● WHAT THE TASK REQUIRES
Give back the entries exactly, ending with the "DFT-HSE06 predicts that Rb3Lu2ScPo6" line.

DATA SECTION below:

First-principles data

DFT-HSE06 predicts that Rb3Lu2ScPo6 (space group C2/m, No. 12) has an average distance between Sc and its 6 nearest neighbours of 3.062 Å and an average distance between Lu and its 6 nearest neighbours of 3.141 Å. DFT-r2SCAN gives wolframite-type ScTaO4 an average distance between Sc and its 6 nearest neighbours of 2.123 Å. DFT-HSE06 gives Lu3ScC2F4 (space group Cm, No. 8) an average distance between Sc and its 6 nearest neighbours of 2.294 Å and an average distance between Lu and its 6 nearest neighbours of 2.367 Å. DFT-HSE06 predicts that the scandium indium lanthanum selenide ScInLa2Se6 (space group Pm, No. 6) has an average distance between Sc and its 6 nearest neighbours of 2.746 Å and an average distance between In and its 6 nearest neighbours of 2.812 Å.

With r²SCAN, we obtain for orthorhombic nickel monosilicide (space group Pnma) a volume per atom of 12 Å³ per atom. Measurements on it find a volume of 12.09 Å³/atom (diffraction).
With r²SCAN, we obtain for tungsten-site tantalum (Ta_{W}) in scheelite strontium tungstate (space group I41/a) (1 in every 4 substituted) a lattice parameter a of 5.459 Å, a lattice constant c of 11.88 Å, a doped-site bond distance d_avg, averaged over the 4 nearest neighbours of 1.869 Å and a relative change in volume per atom of -0.040 %.
With PET-OMat-S (machine-learned potential), we obtain for the (110) surface of In (space group Im-3m) (13.1 Å film) a γ_surf of 0.3 J m-2. As measured, In (phase not stated) has a mean surface energy of 0.674 J/m² (high temperature, printed temperature unit doubtful).
With GGA-PBE, we obtain for TiTaC2 (space group R-3m) a N(E) within ~0.4 eV of E_F of 0.289 states/eV per atom.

Computed values

- melt-quenched amorphous InGaZnO4 (quench rate 3 K/ps), O atom (neighbours Ga at 1.82 Å (which has 3 O), Ga at 1.89 Å (4 O), Zn at 2.18 Å (4 O); 2.22 Å from the defect) at an O vacancy holding one H (charge 0; as H on metal; the missing O was bonded to 1 In, 1 Ga and 1 Zn; nearest metals Zn at 1.7 Å, In at 2.0 Å, Ga at 2.4 Å, Ga at 3.4 Å and Ga at 3.6 Å): LAK on r2SCAN geometries (remark: a learned potential made the glass; this form is never the stable one in HSE06) s-orbital spin population in the atom's PAW sphere 0.004 electrons, p contribution to the atom's net spin in its projector augmented-wave (PAW) sphere 0.082 electrons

Cu Σ11(113) GB in a 5× cell co-doped with C (interstitial site 1 plus loose substitutional site) and S (tight substitutional site) by PET-MAD (a learned potential) -> E_seg per defect -0.595 eV, grain boundary excess energy -0.198 J m-2, volume expansion per unit boundary area 0.709 Å
boron dopant replacing silicon at site 1 of atomic plane 4 (coordinated by 4 Si) at the interface between silicon and amorphous Ti0.50Si0.50, sample 26 by r²SCAN (VASP, relaxed, k points: 4) -> dopant segregation energy referenced to the bulk -0.758 eV, change in electron barrier height (ΔΦB,n) 0.543 eV, extra volume due to the impurity atom -11.7 Å³
(11-22) GB in Ru with C inserted in interstice 1 by r²SCAN (our DFT code, on a learned potential's structure, coarse mesh) -> E_seg per defect -0.955 eV, grain boundary excess energy 0.144 J m-2
O2 on a W monolayer on Re(0001) under -3% strain with 3/4 ML of preadsorbed O by PET-MAD (a learned potential) -> ΔE‡(O2 dissociation) 0.00 eV, ΔE for dissociative adsorption of O2 -9.25 eV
Calculated properties

formula	space group	method	result
CLaN2O2Y	P3m1	r2SCAN	bulk modulus B_0 115 GPa
strontium tin selenide (SrSnSe2)	Pmc2_1	r2SCAN+rVV10	electron effective mass 0.22 m0
O6TeW	Fm-3m	r2SCAN	d_NN(Te–O) 1.89 Å; d_NN(W–O) 1.89 Å
Rh-Al compound RhAl8	I4/mmm	r2SCAN	density of electronic states at ε_F 0.50 per eV per atom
DFT results

compound; space group; system; theory; average volume per atom [Å^3/atom]; measured
BaTi2AlO6; Cm; +1% uniaxial strain along [001]; r2SCAN; 11.2; -
SbO2; I41/amd; -; PET-OMAD-S (machine-learned potential); 15.5; SbO2 (Pna21): volume = 12.90 Å³/atom (diffraction)
Ti4PbC2Se; P-6m2; -; PBEsol; 14.1; -
orthorhombic MgCdHgS3; No. 21; -; rMS-RPBEl; 25.4; -
tetragonal Fe4Ni3; No. 139; -2.4% uniaxial strain along [001]; PET-OMat-S (machine-learned potential); 11.2; -
cubic Ba2PdS; No. 227; -; r2SCAN; 33.8; -
gamma''-NbNi3; I4/mmm; +2% uniaxial strain along [001]; PBEsol; 12.0; unstrained NbNi3 (I4/mmm): volume = 12.14 Å³/atom (diffraction)
tetragonal BaAl2ZrO6; No. 123; -; LAK; 10.7; -
ilmenite-type MgGeO3; R-3; -1% uniaxial strain along [1-100]; HSE06; 9.6; unstrained MgGeO3 (R-3): volume = 9.67 Å³/atom (diffraction)
TiCo4Ge3; I4/mmm; -; PBEsol; 11.9; -
tetragonal Cu5Cd2Al; No. 139; -; vdW-DF3-opt2; 14.0; -
monoclinic CuGa2Te4; No. 5; -; r2SCAN; 29.3; -
chalcopyrite CuGaTe2; No. 122; +0.5% uniaxial strain along [110]; PBEsol; 26.8; -
rhombohedral CdAlAsTe; No. 160; -; LDA; 27.2; -
InGa4P2N2Sb; Cm; -; PET-OMAD-S (machine-learned potential); 18.3; -
TiSb; P213; -; HSE06; 19.2; TiSb (P63/mmc): volume = 22.91 Å³/atom (diffraction)
tetragonal Cu6Si; No. 123; -; LDA; 12.0; -
orthorhombic PNS2Cl6; No. 71; -; HSE06+D3; 24.9; -
tetragonal MgPt8; No. 139; -; r2SCAN; 15.2; -
marcasite-type RuN2; -; -; PBEsol; 8.8; -
trigonal NaLi2AcP2; No. 164; -1.6% uniaxial strain along [0001]; HSE06; 19.9; -
hexagonal Ti5Ge3Se; No. 193; -; r2SCAN; 16.0; -
RuPt2Ni2Ga5; P4mm; at 6 GPa; r2SCAN; 13.0; -
tetragonal LuZrInAl; No. 99; -; PET-OMAD-S (machine-learned potential); 21.2; -
orthorhombic BaAgAlGa2; No. 44; -; PBEsol; 22.2; -
monoclinic Pb2HgS2Cl2; No. 12; -; SCAN+rVV10; 28.3; -
orthorhombic TiNb5NiPt; No. 25; -; SevenNet-0 (machine-learned potential); 17.1; -
PuIn3; Pm-3m; -; MACE-MPA-0 (machine-learned potential); 25.4; -
CuNbO3; P21/c; +1% biaxial strain in the (001) plane; MACE-MPA-0+D3(BJ) (machine-learned potential); 11.5; unstrained CuNbO3 (C2/m): volume = 13.54 Å³/atom (diffraction)
TaPt4S7Se3; P3m1; -; r2SCAN+D3(BJ); 19.8; -
B2 PbSe; -; -; PBEsol; 25.5; PbSe (Fm-3m): volume = 28.45 Å³/atom (120 K, diffraction)
hexagonal Al4SiC4; -; at 4.5 GPa; PBEsol; 11.0; Al4SiC4 (P63mc) at ambient pressure: volume = 11.20 Å³/atom (298 K, diffraction)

End of DATA SECTION.

● TASK SOLUTION
First-principles data

DFT-HSE06 predicts that Rb3Lu2ScPo6 (space group C2/m, No. 12) has an average distance between Sc and its 6 nearest neighbours of 3.062 Å and an average distance between Lu and its 6 nearest neighbours of 3.141 Å. DFT-r2SCAN gives wolframite-type ScTaO4 an average distance between Sc and its 6 nearest neighbours of 2.123 Å. DFT-HSE06 gives Lu3ScC2F4 (space group Cm, No. 8) an average distance between Sc and its 6 nearest neighbours of 2.294 Å and an average distance between Lu and its 6 nearest neighbours of 2.367 Å. DFT-HSE06 predicts that the scandium indium lanthanum selenide ScInLa2Se6 (space group Pm, No. 6) has an average distance between Sc and its 6 nearest neighbours of 2.746 Å and an average distance between In and its 6 nearest neighbours of 2.812 Å.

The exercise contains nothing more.